> WHAT YOU ARE ASKED TO DO:
From the data below, copy exactly the lines that lie between the one holding "N<sub>6</sub>Sc<sub>5</sub>Y (C2/m) by" and the one holding "TaRuNiAl (P4mm), (110)", including both, and nothing more.

(Saved entries)
○ ○ ○

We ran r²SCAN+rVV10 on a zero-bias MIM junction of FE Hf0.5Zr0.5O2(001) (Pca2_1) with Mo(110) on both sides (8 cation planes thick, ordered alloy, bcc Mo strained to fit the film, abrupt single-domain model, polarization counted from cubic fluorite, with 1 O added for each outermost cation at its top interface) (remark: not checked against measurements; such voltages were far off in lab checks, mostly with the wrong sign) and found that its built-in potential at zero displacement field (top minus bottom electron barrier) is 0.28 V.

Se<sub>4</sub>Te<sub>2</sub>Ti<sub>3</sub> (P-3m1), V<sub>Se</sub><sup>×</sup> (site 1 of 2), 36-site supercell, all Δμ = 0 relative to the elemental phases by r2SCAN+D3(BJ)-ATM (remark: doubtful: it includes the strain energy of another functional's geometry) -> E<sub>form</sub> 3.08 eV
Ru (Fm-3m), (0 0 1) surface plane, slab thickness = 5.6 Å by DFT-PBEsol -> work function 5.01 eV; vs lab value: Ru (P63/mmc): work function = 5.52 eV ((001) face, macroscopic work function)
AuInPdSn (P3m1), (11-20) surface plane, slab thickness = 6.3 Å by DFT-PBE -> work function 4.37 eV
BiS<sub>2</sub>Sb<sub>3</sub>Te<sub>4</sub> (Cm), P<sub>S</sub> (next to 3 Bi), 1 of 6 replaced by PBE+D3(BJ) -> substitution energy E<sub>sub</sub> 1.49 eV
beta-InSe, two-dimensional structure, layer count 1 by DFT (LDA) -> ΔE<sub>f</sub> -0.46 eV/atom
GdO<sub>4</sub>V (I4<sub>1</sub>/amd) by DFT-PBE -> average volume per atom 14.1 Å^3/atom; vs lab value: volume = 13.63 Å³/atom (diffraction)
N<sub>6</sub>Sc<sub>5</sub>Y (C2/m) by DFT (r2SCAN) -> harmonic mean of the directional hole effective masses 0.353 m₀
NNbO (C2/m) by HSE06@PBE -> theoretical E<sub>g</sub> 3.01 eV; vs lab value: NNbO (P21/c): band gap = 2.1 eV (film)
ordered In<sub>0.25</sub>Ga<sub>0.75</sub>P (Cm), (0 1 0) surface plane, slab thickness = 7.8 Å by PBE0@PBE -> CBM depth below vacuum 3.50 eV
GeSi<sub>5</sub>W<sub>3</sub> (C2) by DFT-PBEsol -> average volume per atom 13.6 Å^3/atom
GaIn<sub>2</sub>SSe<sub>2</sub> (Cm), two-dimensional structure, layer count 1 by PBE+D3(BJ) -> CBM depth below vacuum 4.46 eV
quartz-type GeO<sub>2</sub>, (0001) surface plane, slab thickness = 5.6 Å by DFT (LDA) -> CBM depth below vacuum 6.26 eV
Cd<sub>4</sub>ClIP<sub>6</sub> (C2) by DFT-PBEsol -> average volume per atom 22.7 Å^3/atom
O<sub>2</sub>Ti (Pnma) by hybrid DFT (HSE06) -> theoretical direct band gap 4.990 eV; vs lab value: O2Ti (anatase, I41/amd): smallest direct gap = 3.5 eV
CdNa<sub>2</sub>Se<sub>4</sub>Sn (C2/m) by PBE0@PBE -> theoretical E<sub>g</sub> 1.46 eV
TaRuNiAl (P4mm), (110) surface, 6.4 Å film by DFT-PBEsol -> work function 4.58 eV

○ ○ ○

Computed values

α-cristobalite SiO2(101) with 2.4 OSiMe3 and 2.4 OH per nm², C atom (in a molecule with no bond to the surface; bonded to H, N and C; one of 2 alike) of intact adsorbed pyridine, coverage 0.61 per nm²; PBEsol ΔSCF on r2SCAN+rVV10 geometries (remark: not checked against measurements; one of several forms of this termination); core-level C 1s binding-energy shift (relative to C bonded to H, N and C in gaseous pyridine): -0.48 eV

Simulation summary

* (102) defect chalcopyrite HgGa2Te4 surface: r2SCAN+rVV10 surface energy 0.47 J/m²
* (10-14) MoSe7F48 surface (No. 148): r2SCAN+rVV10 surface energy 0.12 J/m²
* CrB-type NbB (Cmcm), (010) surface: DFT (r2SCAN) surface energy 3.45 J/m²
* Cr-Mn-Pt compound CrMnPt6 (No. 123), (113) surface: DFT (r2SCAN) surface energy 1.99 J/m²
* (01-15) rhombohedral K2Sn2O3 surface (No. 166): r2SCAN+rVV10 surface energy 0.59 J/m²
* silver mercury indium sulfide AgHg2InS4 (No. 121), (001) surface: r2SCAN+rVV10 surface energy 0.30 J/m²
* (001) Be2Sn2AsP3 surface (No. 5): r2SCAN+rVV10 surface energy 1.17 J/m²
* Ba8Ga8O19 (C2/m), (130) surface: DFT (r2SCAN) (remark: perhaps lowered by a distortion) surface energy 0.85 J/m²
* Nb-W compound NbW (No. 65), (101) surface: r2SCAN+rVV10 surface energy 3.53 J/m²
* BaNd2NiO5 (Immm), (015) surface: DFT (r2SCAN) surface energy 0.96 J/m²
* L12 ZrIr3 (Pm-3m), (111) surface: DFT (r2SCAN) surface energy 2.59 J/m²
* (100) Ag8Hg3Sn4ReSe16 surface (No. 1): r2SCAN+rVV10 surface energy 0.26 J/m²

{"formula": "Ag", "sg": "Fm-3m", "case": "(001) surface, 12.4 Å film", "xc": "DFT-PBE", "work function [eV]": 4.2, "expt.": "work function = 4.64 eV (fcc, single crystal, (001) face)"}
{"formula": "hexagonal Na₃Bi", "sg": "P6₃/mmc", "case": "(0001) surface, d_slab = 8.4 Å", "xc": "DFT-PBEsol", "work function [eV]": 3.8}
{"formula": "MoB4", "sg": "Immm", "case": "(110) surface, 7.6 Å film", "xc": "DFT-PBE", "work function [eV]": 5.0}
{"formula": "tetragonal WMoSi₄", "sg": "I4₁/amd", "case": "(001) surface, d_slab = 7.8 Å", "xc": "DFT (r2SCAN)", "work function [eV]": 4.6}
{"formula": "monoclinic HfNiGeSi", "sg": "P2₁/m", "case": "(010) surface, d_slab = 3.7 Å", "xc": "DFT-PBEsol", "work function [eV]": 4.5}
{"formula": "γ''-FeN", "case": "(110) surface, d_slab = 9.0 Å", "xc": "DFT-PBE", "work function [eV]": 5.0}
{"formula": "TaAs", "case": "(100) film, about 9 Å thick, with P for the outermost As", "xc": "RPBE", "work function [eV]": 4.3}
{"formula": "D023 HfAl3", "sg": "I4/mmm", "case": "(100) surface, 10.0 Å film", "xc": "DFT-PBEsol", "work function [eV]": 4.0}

○ ○ ○

> TASK RESULT:
N<sub>6</sub>Sc<sub>5</sub>Y (C2/m) by DFT (r2SCAN) -> harmonic mean of the directional hole effective masses 0.353 m₀
NNbO (C2/m) by HSE06@PBE -> theoretical E<sub>g</sub> 3.01 eV; vs lab value: NNbO (P21/c): band gap = 2.1 eV (film)
ordered In<sub>0.25</sub>Ga<sub>0.75</sub>P (Cm), (0 1 0) surface plane, slab thickness = 7.8 Å by PBE0@PBE -> CBM depth below vacuum 3.50 eV
GeSi<sub>5</sub>W<sub>3</sub> (C2) by DFT-PBEsol -> average volume per atom 13.6 Å^3/atom
GaIn<sub>2</sub>SSe<sub>2</sub> (Cm), two-dimensional structure, layer count 1 by PBE+D3(BJ) -> CBM depth below vacuum 4.46 eV
quartz-type GeO<sub>2</sub>, (0001) surface plane, slab thickness = 5.6 Å by DFT (LDA) -> CBM depth below vacuum 6.26 eV
Cd<sub>4</sub>ClIP<sub>6</sub> (C2) by DFT-PBEsol -> average volume per atom 22.7 Å^3/atom
O<sub>2</sub>Ti (Pnma) by hybrid DFT (HSE06) -> theoretical direct band gap 4.990 eV; vs lab value: O2Ti (anatase, I41/amd): smallest direct gap = 3.5 eV
CdNa<sub>2</sub>Se<sub>4</sub>Sn (C2/m) by PBE0@PBE -> theoretical E<sub>g</sub> 1.46 eV
TaRuNiAl (P4mm), (110) surface, 6.4 Å film by DFT-PBEsol -> work function 4.58 eV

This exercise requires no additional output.